LingBot-VLA: A Pragmatic VLA Foundation Model

🥳 We are excited to introduce LingBot-VLA, a pragmatic Vision-Language-Action foundation model.

LingBot-VLA has focused on being Pragmatic:

Large-scale Pre-training Data: 20,000 hours of real-world data from 9 popular dual-arm robot configurations.

Strong Performance: Achieves clear superiority over competitors on simulation and real-world benchmarks.
Training Efficiency: Represents a 1.5 ∼ 2.8× (depending on the relied VLM base model) speedup over existing VLA-oriented codebases.

🚀 News

[2026-04-30] Update of Our codebase:
- Add recommended post-training setting with real robot data.
- Upgrade to LeRobot v3.0.
- Support open-loop evaluation.
- Optimize GPU memory usage during training.
- Enable Torch Compile for inference.
[2026-01-27] LingBot-VLA Technical Report is available on Arxiv.
[2026-01-27] Weights and code released!

🛠️ Installation

Requirements

Python 3.12.3
Pytorch 2.8.0
CUDA 12.8

conda create -n lingbotvla python=3.12 -y
conda activate lingbotvla

git clone https://github.com/Robbyant/lingbot-vla.git
cd lingbot-vla
bash install.sh

📦 Model Download

We release LingBot-VLA pre-trained weights in two configurations: depth-free version and a depth-distilled version.

Pretrained Checkpoints for Post-Training with and without depth

Model Name	Huggingface	ModelScope	Description
LingBot-VLA-4B	🤗 lingbot-vla-4b	🤖 lingbot-vla-4b	LingBot-VLA w/o Depth
LingBot-VLA-4B-Depth	🤗 lingbot-vla-4b-depth	🤖 lingbot-vla-4b-depth	LingBot-VLA w/ Depth

# Download Pretrained Checkpoints
python3 scripts/download_hf_model.py --repo_id robbyant/lingbot-vla-4b --local_dir lingbot-vla-4b

⚠️ Note for users who downloaded before 2026/05/01 (click to expand)

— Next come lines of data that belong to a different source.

PBE+D3(BJ) run on Sb2S3, sheet finished: electron affinity (EA) = 4.28 eV
HSE06@PBE run on Cd2AsPSe6 (#146), atomically thin sheet, N = 4 layers finished: electron affinity (EA) = 4.67 eV
PBEsol+D3(BJ) run on (010) MgBe3O4 surface (#8), 4.3 Å thick finished: electron affinity (EA) = 2.05 eV
HSE06@PBE run on MoSSe (#8), atomically thin sheet, N = 3 layers (remark: doubtful) finished: electron affinity (EA) = 3.85 eV
GGA-PBEsol run on Al2GeSiO7 (Cm), (010) surface, 3.9 Å film (remark: doubtful: the cell's symmetry or starting geometry may have kept it from a lower structure) finished: electron affinity (EA) = 4.52 eV
PBE+D3(BJ) run on TaWS4 (#8), atomically thin sheet, number of layers: 1 finished: electron affinity (EA) = 5.60 eV
DFT-LDA run on (11-20) HgZnTe2 surface (#160), 6.7 Å thick finished: electron affinity (EA) = 3.95 eV
GGA-PBEsol run on (001) Cu4TiS4 surface (#121), 21.4 Å thick finished: electron affinity (EA) = 4.66 eV
r²SCAN run on (11-20) w-BN surface (#186), 7.6 Å thick finished: electron affinity (EA) = 2.33 eV; vs experimental value: BN (cubic, F-43m): electron affinity -0.3 eV
PBE+D3 run on Hg5STe4 (Imm2), (100) surface, 6.8 Å film finished: electron affinity (EA) = 3.81 eV
GGA-PBE run on (110) HfZrO4 surface (#88), 7.1 Å thick finished: electron affinity (EA) = 2.22 eV
GGA-PBE run on (010) Bi2Sb2Te5Se surface (#8), 8.6 Å thick finished: electron affinity (EA) = 4.03 eV
GGA-PBEsol run on (001) Mg2ZnO3 surface (#71), 13.5 Å thick finished: electron affinity (EA) = 2.92 eV
PBE+D3(BJ) run on Bi3SbTe6 (#8), atomically thin sheet, N = 2 layers (remark: doubtful) finished: electron affinity (EA) = 4.36 eV
DFT-LDA run on (100) In2GaSb3 surface (#119), 4.5 Å thick finished: electron affinity (EA) = 4.04 eV
r2SCAN+D3(BJ) run on SnSSe (#6), atomically thin sheet, N = 2 layers finished: electron affinity (EA) = 5.26 eV
GGA-PBEsol run on Rb4PdPtC4 (C2/m), (010) surface, 8.0 Å film finished: electron affinity (EA) = 1.82 eV
GGA-PBE run on LiCl, (110) slab, t ≈ 7 Å, outermost Li atoms replaced with Ag finished: electron affinity (EA) = 4.02 eV
HSE run on (11-20) Al2CTe surface (#160), 5.4 Å thick (remark: doubtful: the step to a band edge, which was taken from another method's bands, may not hold here) finished: electron affinity (EA) = 3.98 eV
HSE run on (010) Al4PAsSb2 surface (#8), 6.2 Å thick (remark: doubtful: the step to a band edge, which was taken from another method's bands, may not hold here) finished: electron affinity (EA) = 4.81 eV
r2SCAN+rVV10 run on (010) LiCoF4 surface (#14), 4.8 Å thick (remark: not the ground state) finished: electron affinity (EA) = 7.07 eV
HSE run on Hf2ZrSnSe8, atomically thin sheet (remark: doubtful: the k-points may have missed a band edge, or a crossing of bands) finished: electron affinity (EA) = 6.19 eV
PBEsol+D3(BJ) run on (10-10) AlN surface, 8.1 Å thick finished: electron affinity (EA) = 3.10 eV; vs experimental value: AlN (P63mc): electron affinity 1.9 eV
HSEsol run on (11-20) SnSi5 surface (#156), d_slab = 4.0 Å, hydrogen termination finished: electron affinity (EA) = 2.81 eV
GGA-PBEsol run on KNaH2 (P4/mmm), (110) surface, 15.4 Å film finished: electron affinity (EA) = 1.09 eV
r²SCAN run on (11-20) In2Ga2AlP5 surface (#160), 8.0 Å thick finished: electron affinity (EA) = 3.98 eV
revPBE run on Mo3SSe3Te2, neutral Mo vacancy (next to 2 S, 2 Se and 2 Te) in a sheet, 27-atom cell (remark: doubtful: the k-points may have missed a band edge, or a crossing of bands) finished: electron affinity (EA) = 4.72 eV
vdW-DF-C09 run on (0001) 4H-Ge surface (#194), d_slab = 6.6 Å, hydrogen termination finished: electron affinity (EA) = 3.81 eV
GGA-PBEsol run on (110) TiPdSi surface (#216), 4.1 Å thick finished: electron affinity (EA) = 4.12 eV
HSE06@PBE run on SiO2, (100) slab, t ≈ 8 Å, outermost O atoms replaced with S finished: electron affinity (EA) = 3.27 eV
GGA-PBE run on Ga2TeSe, neutral Te vacancy (site 3 of 3) in a sheet, 36-atom cell (remark: doubtful) finished: electron affinity (EA) = 4.13 eV
BLYP run on (10-10) wurtzite AlP surface, 13.4 Å thick finished: electron affinity (EA) = 3.58 eV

If you downloaded LingBot-VLA-4B or LingBot-VLA-4B-Depth before 2026/05/01, you may encounter the following error when loading the model:
draccus.utils.DecodingError: The fields `resize_imgs_with_padding`, `adapt_to_pi_aloha`, `use_delta_joint_actions_aloha`, `proj_width`, `num_steps`, `use_cache`, `attention_implementation`, `freeze_vision_encoder`, `train_expert_only`, `train_state_proj` are not valid for PI0Config
This is caused by our migration from LeRobot v2.1 to v3.0.
To fix this, please re-download the latest checkpoint, or manually remove the above fields from config.json in your local lingbot-vla-4b/ or lingbot-vla-4b-depth/ directory.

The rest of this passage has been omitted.